A certain commenter over at HPC insists that using National Insurance receipts to guesstimate a ten per cent fall in total real wages during the period April 2008 to April 2011 is completely wrong, and that we should use Average Weekly Earnings (see Historical Time Series, Regular Pay tab) and the Consumer Price Index.

OK. There's no figure for April 2011, so let's use March instead.

March 2008, AWE £408, CPI 106.7
March 2009, AWE £417, CPI 109.8
March 2010, AWE £424, CPI 113.5
March 2011, AWE £433, CPI 118.1

We then adjust AWE for the CPI deflator to express AWE in terms of March 2011 prices:

March 2008, AWE £451
March 2009, AWE £448
March 2010, AWE £441
March 2011, AWE £433

That looks like a real fall of exactly four per cent, which we can further adjust for a 1.2% fall in total employment (from ONS Labour Market Statistical Bulletin) which gives us a total real fall of just over five per cent, which, intuitively, seems closer to the mark than a ten per cent fall.

6 comments:

Old BE said...

5% would tally with the roughly 5% fall in GDP.

Mark Wadsworth said...

BE, sure, I was just trying a few different statistics to see how they tallied.

PS, a recession is two quarters of negative growth, one definition of a 'depression' is the period after a peak until we catch up with that peak again, i.e. if economy grows 1.5% for the next three years, the depression will have lasted six years.

flashman said...

"one definition of a 'depression' is the period after a peak until we catch up with that peak again"

If that were true, the first day of every recession would also be a depression. In fact, seeing as a recession is not called until we’ve had two quarters of negative growth, we'd be in a depression a month before we were in a recession

mw: you can’t adjust the fall in real average wages from 4% to 5% by applying the 1.2% increase in unemployment. The AWE represents eanings PER JOB (if I'm understanding what you are trying to do)

Mark Wadsworth said...

F: "mw: you can’t adjust the fall in real average wages from 4% to 5% by applying the 1.2% increase in unemployment. "

Well, that's exactly what I DIDN'T do.

I adjusted average wages for CPi to arrive at REAL average wages and then I adjusted REAL average wages by TOTAL employment to arrive at TOTAL REAL average wages.

I think I made that pretty clear.

flashman said...

The average wages number are PER JOB, you thick numpty. How long did it take you to work out that dis-informational, weaselly response? You made a mistake and as per usual, you will talk any amount of shifty drivel to disguise the fact. You really are acting more like a Dickensian oick every day.
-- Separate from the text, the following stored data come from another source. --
DFT results

crystal	system	method	remark	result
wz-Al0.75Sc0.25N with O impurities on 6.25% of anion lattice sites, compensated by vacancies on 2.08% of cation lattice sites	(0001) film, +3% biaxial strain, one Al35Sc12N45O3 SQS, single-domain	PBEsol	not checked against measurements	elastic stiffness C11 271 GPa; elastic stiffness C12 118 GPa; elastic stiffness C13 116 GPa; elastic stiffness C33 148 GPa; elastic stiffness C44 111 GPa
wurtzite-structure GaN with 16.7% of its cation sites occupied by La	(0001) film, -2% biaxial strain, one Ga40La8N48 SQS, single-domain	r2SCAN	not checked against measurements	elastic stiffness C11 279 GPa; elastic stiffness C12 146 GPa; elastic stiffness C13 110 GPa; elastic stiffness C33 306 GPa; elastic stiffness C44 62 GPa
wurtzite GaN with Mg on 25% of the cation sites and Hf on 25% of the cation sites	stress-free, one quasi-random Ga24Mg12Hf12N48 cell, single domain	HSE06	not checked against measurements	elastic stiffness C11 261 GPa; elastic stiffness C12 126 GPa; elastic stiffness C13 113 GPa; elastic stiffness C33 174 GPa; elastic stiffness C44 80 GPa
polar orthorhombic (Pca21) ZrO2 with Y on 6.25% of the cation sites and compensating vacancies on 1.56% of the O sites	(111) film at -2% biaxial strain, one quasi-random Zr30Y2O63 cell, single domain, axis 1 the long one and 3 along the polarization as counted from fluorite	PBEsol	not checked against measurements	elastic stiffness C11 383 GPa; elastic stiffness C22 375 GPa; elastic stiffness C33 366 GPa; elastic stiffness C23 133 GPa; elastic stiffness C13 137 GPa; elastic stiffness C12 171 GPa
wurtzite-structure AlN with 33.3% of its cation sites occupied by Y	(0001) film, -2% biaxial strain, one Al32Y16N48 SQS, single-domain	r2SCAN	not checked against measurements	elastic stiffness C11 262 GPa; elastic stiffness C12 137 GPa; elastic stiffness C13 128 GPa; elastic stiffness C33 257 GPa; elastic stiffness C44 60 GPa
Mg/Mo co-substituted wurtzite AlN with cation-site fractions of 6.25% Mg and 2.08% Mo	single-domain, fully relaxed Al44Mg3MoN48 supercell, one special quasi-random structure	r²SCAN+rVV10	not checked against measurements	elastic stiffness C11 382 GPa; elastic stiffness C12 138 GPa; elastic stiffness C13 108 GPa; elastic stiffness C33 337 GPa; elastic stiffness C44 115 GPa
Ca/Si co-substituted wurtzite Al0.67Sc0.33N with cation-site fractions of 8.33% Ca and 8.33% Si	single-domain, fully relaxed Al24Sc16Si4Ca4N48 supercell, one special quasi-random structure	r²SCAN+rVV10	not checked against measurements	elastic stiffness C11 274 GPa; elastic stiffness C12 143 GPa; elastic stiffness C13 126 GPa; elastic stiffness C33 192 GPa; elastic stiffness C44 91 GPa
Sr/Sn co-substituted wurtzite GaN with cation-site fractions of 4.17% Sr and 4.17% Sn	single-domain, fully relaxed Ga44Sr2Sn2N48 supercell, one special quasi-random structure	PBEsol	not checked against measurements	elastic stiffness C11 309 GPa; elastic stiffness C12 122 GPa; elastic stiffness C13 95 GPa; elastic stiffness C33 335 GPa; elastic stiffness C44 81 GPa
Zn/Sn co-substituted wurtzite GaN with cation-site fractions of 16.7% Zn and 16.7% Sn	single-domain, fully relaxed Ga32Zn8Sn8N48 supercell, one special quasi-random structure	r²SCAN+rVV10	not checked against measurements	elastic stiffness C11 315 GPa; elastic stiffness C12 129 GPa; elastic stiffness C13 97 GPa; elastic stiffness C33 342 GPa; elastic stiffness C44 81 GPa
wurtzite-structure AlN with 8.33% of its cation sites occupied by La	(0001) film, +2% biaxial strain, one Al44La4N48 SQS, single-domain	LDA	not checked against measurements	elastic stiffness C11 301 GPa; elastic stiffness C12 115 GPa; elastic stiffness C13 110 GPa; elastic stiffness C33 278 GPa; elastic stiffness C44 100 GPa
polar Pca2₁ HfO2 containing Mg on 3.12% of cation sites together with compensating O-site vacancies on 1.56% of O sites	film orientation (001), biaxial strain 0%, alloy model: one Hf31MgO63 SQS, domain state: single, tensor axes: 1 = long axis, 3 = P direction from the fluorite reference	PBEsol	not checked against measurements	elastic stiffness C11 374 GPa; elastic stiffness C22 385 GPa; elastic stiffness C33 385 GPa; elastic stiffness C23 128 GPa; elastic stiffness C13 115 GPa; elastic stiffness C12 146 GPa
polar Pca2₁ ZrO2 containing La on 6.25% of cation sites together with compensating O-site vacancies on 1.56% of O sites	film orientation (111), biaxial strain +2%, alloy model: one Zr30La2O63 SQS, domain state: single, tensor axes: 1 = long axis, 3 = P direction from the fluorite reference	r2SCAN	not checked against measurements	elastic stiffness C11 222 GPa; elastic stiffness C22 326 GPa; elastic stiffness C33 337 GPa; elastic stiffness C23 101 GPa; elastic stiffness C13 57 GPa; elastic stiffness C12 71 GPa
polar Pca2₁ HfO2 containing Be on 3.12% of cation sites together with compensating O-site vacancies on 1.56% of O sites	film orientation (111), biaxial strain +2%, alloy model: one Hf31BeO63 SQS, domain state: single, tensor axes: 1 = long axis, 3 = P direction from the fluorite reference	r²SCAN+rVV10	not checked against measurements	elastic stiffness C11 297 GPa; elastic stiffness C22 374 GPa; elastic stiffness C33 370 GPa; elastic stiffness C23 110 GPa; elastic stiffness C13 79 GPa; elastic stiffness C12 106 GPa
wurtzite-structure Al0.67Sc0.33N with 2.08% of its cation sites occupied by Lu	single-domain, fully relaxed Al31Sc16LuN48 supercell, one special quasi-random structure	LDA	not checked against measurements	elastic stiffness C11 306 GPa; elastic stiffness C12 158 GPa; elastic stiffness C13 142 GPa; elastic stiffness C33 181 GPa; elastic stiffness C44 102 GPa
Ca/Hf co-substituted wurtzite GaN with cation-site fractions of 16.7% Ca and 16.7% Hf	single-domain, fully relaxed Ga32Ca8Hf8N48 supercell, one special quasi-random structure	PBEsol	not checked against measurements	elastic stiffness C11 236 GPa; elastic stiffness C12 120 GPa; elastic stiffness C13 108 GPa; elastic stiffness C33 210 GPa; elastic stiffness C44 63 GPa
wurtzite-structure AlN with 50% of its cation sites occupied by Y	single-domain, fully relaxed Al24Y24N48 supercell, one special quasi-random structure	r²SCAN+rVV10	not checked against measurements	elastic stiffness C11 207 GPa; elastic stiffness C12 129 GPa; elastic stiffness C13 115 GPa; elastic stiffness C33 174 GPa; elastic stiffness C44 76 GPa
Zn/Hf co-substituted wurtzite AlN with cation-site fractions of 25% Zn and 25% Hf	single-domain, fully relaxed Al24Zn12Hf12N48 supercell, one special quasi-random structure	r²SCAN+rVV10	not checked against measurements	elastic stiffness C11 284 GPa; elastic stiffness C12 143 GPa; elastic stiffness C13 128 GPa; elastic stiffness C33 199 GPa; elastic stiffness C44 87 GPa
wurtzite-structure Ga0.75Sc0.25N with 2.08% of its cation sites occupied by Gd	single-domain, fully relaxed Ga35Sc12GdN48 supercell, one special quasi-random structure	LDA	not checked against measurements	elastic stiffness C11 295 GPa; elastic stiffness C12 145 GPa; elastic stiffness C13 125 GPa; elastic stiffness C33 258 GPa; elastic stiffness C44 76 GPa
orthorhombic Pca2_1 ZrO2 with La and Ti on 12.5% and 6.25% of the cation sites and compensating V_O on 3.12% of the O sites	zero stress, single Zr26La4Ti2O62 SQS, single domain, axis 1 ∥ long axis, axis 3 ∥ P (fluorite reference)	HSE06	not checked against measurements; the polar phase is strongly distorted	elastic stiffness C11 284 GPa; elastic stiffness C22 364 GPa; elastic stiffness C33 335 GPa; elastic stiffness C23 125 GPa; elastic stiffness C13 80 GPa; elastic stiffness C12 125 GPa
Mg/Ti co-substituted wurtzite GaN with cation-site fractions of 8.33% Mg and 8.33% Ti	(0001) film, +2% biaxial strain, one Ga40Mg4Ti4N48 SQS, single-domain	PBEsol	not checked against measurements	elastic stiffness C11 284 GPa; elastic stiffness C12 103 GPa; elastic stiffness C13 92 GPa; elastic stiffness C33 282 GPa; elastic stiffness C44 86 GPa
orthorhombic Pca2_1 HfO2 with La and Al on 3.12% and 3.12% of the cation sites and compensating V_O on 1.56% of the O sites	zero stress, single Hf30LaAlO63 SQS, single domain, axis 1 ∥ long axis, axis 3 ∥ P (fluorite reference)	r²SCAN+rVV10	not checked against measurements	elastic stiffness C11 377 GPa; elastic stiffness C22 368 GPa; elastic stiffness C33 362 GPa; elastic stiffness C23 114 GPa; elastic stiffness C13 104 GPa; elastic stiffness C12 141 GPa
polar orthorhombic (Pca21) Hf0.5Zr0.5O2 with Ba on 3.12% of the cation sites and compensating vacancies on 1.56% of the O sites	(001) film at -2% biaxial strain, one quasi-random Zr16Hf15BaO63 cell, single domain, axis 1 the long one and 3 along the polarization as counted from fluorite	r²SCAN+rVV10	not checked against measurements	elastic stiffness C11 436 GPa; elastic stiffness C22 369 GPa; elastic stiffness C33 391 GPa; elastic stiffness C23 136 GPa; elastic stiffness C13 134 GPa; elastic stiffness C12 186 GPa
polar Pca2₁ phase of ZrO2 with 3.12 cat.% Lu and 3.12 cat.% Ta	zero stress, single Zr30LuTaO64 SQS, single domain, axis 1 ∥ long axis, axis 3 ∥ P (fluorite reference)	LDA	not checked against measurements	elastic stiffness C11 400 GPa; elastic stiffness C22 392 GPa; elastic stiffness C33 371 GPa; elastic stiffness C23 133 GPa; elastic stiffness C13 128 GPa; elastic stiffness C12 165 GPa
wurtzite Zn0.67Mg0.33O with Ga on 12.5% of the cation sites and compensating vacancies on 6.25% of the cation sites	stress-free, one quasi-random Zn23Mg16Ga6O48 cell, single domain	LDA	not checked against measurements	elastic stiffness C11 190 GPa; elastic stiffness C12 111 GPa; elastic stiffness C13 99 GPa; elastic stiffness C33 141 GPa; elastic stiffness C44 40 GPa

By the way, if you deliberately misquote me or get cheeky behind my back again, I will wring your scrawny neck.

Mark Wadsworth said...

F, yes, average wages are per job, which is why we would multiply them by the number of total jobs to get an idea of total wages paid out.

You yourself suggested this method on the other thread. I shall gleefully quote your comments 20 and 22:

"Average earnings are far from useless for your purposes. If you know the average earnings (openly published) and you know the number of people in employment (also openly published), then you know the TOTAL earnings... All I've got to do is multiply one number by another."